The tax rate is split into two parts: the maintenance and operations rate and the interest and sinking rate. The M&O rate is used to pay for Pearland’s day-to-day operations. The I&S rate is used to pay off the city’s debt. While the maintenance and operations rate is typically the larger portion of the tax rate for nearby cities, the debt service makes up the larger portion of Pearland’s rate. The two rates exist independently, but more money from taxes goes towards paying off debt, rather than the city’s day-to-day operations.
Pearland’s tax rate is double that of Sugar Land’s and is a couple cents higher than League City’s as well, both cities with a similar size to Pearland’s. However, the difference is explained by the different tax bases in each municipality, City Manager Clay Pearson said. Pearson said Pearland’s debt is caused by rapid growth.

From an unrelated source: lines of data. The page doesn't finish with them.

1. ScPd$_4$Sn [C2/m]: r2SCAN ε″ (interband, 0.5 eV) 54, ε″ (interband, 0.75 eV) 44, ε″ (interband, 1 eV) 40, ε″ (interband, 1.25 eV) 25, ε″ (interband, 1.5 eV) 24, ε″ (interband, 2 eV) 17
2. Al$_2$CrS$_4$ [Fd$\bar{3}$m]: r2SCAN ε″ (interband, 3 eV) 1.7, ε″ (interband, 5 eV) 7.8
3. Mg5Ag [P4/mmm]: r2SCAN ε″ (interband, 3 eV) 2.7, ε″ (interband, 5 eV) 0.67
4. AgTe [C2/m]: r²SCAN+rVV10 ε″ (interband, 3 eV) 9.7, ε″ (interband, 5 eV) 8.2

Computed values

According to DFT (r2SCAN), cubic Ba₂ZrPoO₆ (space group Fm3̄m) has a formation energy of -2.75 eV/atom.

compound, symmetry, method, remark, ΔE_mix vs. Fd-3m Mg2VO4 and Fd-3m Zn2VO4 [meV atom⁻¹]
MgZnVO4, Imma, DFT (r2SCAN), doubtful: the cell and its end members may not have kept one structure, -8.323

“We have had to add these projects quickly,” Pearson said.
City Council members discussed the tax rate at council meetings. Council Member David Little expressed concerns with the growing rate.
“I’m concerned that eventually we are going to price people out of being able to live in Pearland,” Little said.
The money is used to pay off big-ticket items in the city, including roads and new facilities. These projects cost more than the amount of money in the general fund, so the city pays for them over time, Pearson said.
Council Member Trent Perez said if a resident saw what the city needed, they would more likely want to add more things to the budget than cut it, increasing the tax rate further at a meeting.
While the city increased the I&S rate, this increase is not due to the bond that was passed in May. The bond will be paid for through the I&S fund and may raise taxes on citizens but not until the bonds are issued, Pearson said.
“The financing is a key component of accomplishing a number of projects,” Pearson said.
Council Member Woody Owens expressed concern at council meetings that the amount of taxes the city is issuing on residents will not go down in the coming years.
However, the city’s ability to pay off debt is rising as the tax base grows and the amount of debt decreases, Pearson said.
The city will also receive a return on some of its investments, which could potentially lower tax rates for residents, particularly in payment from the city’s tax increment reinvestment zone, the largest portion of which includes Shadow Creek Ranch, starting in 2025. The city will bring in over $8 million for the reimbursement for construction on Broadway Street in 2022, Pearson said.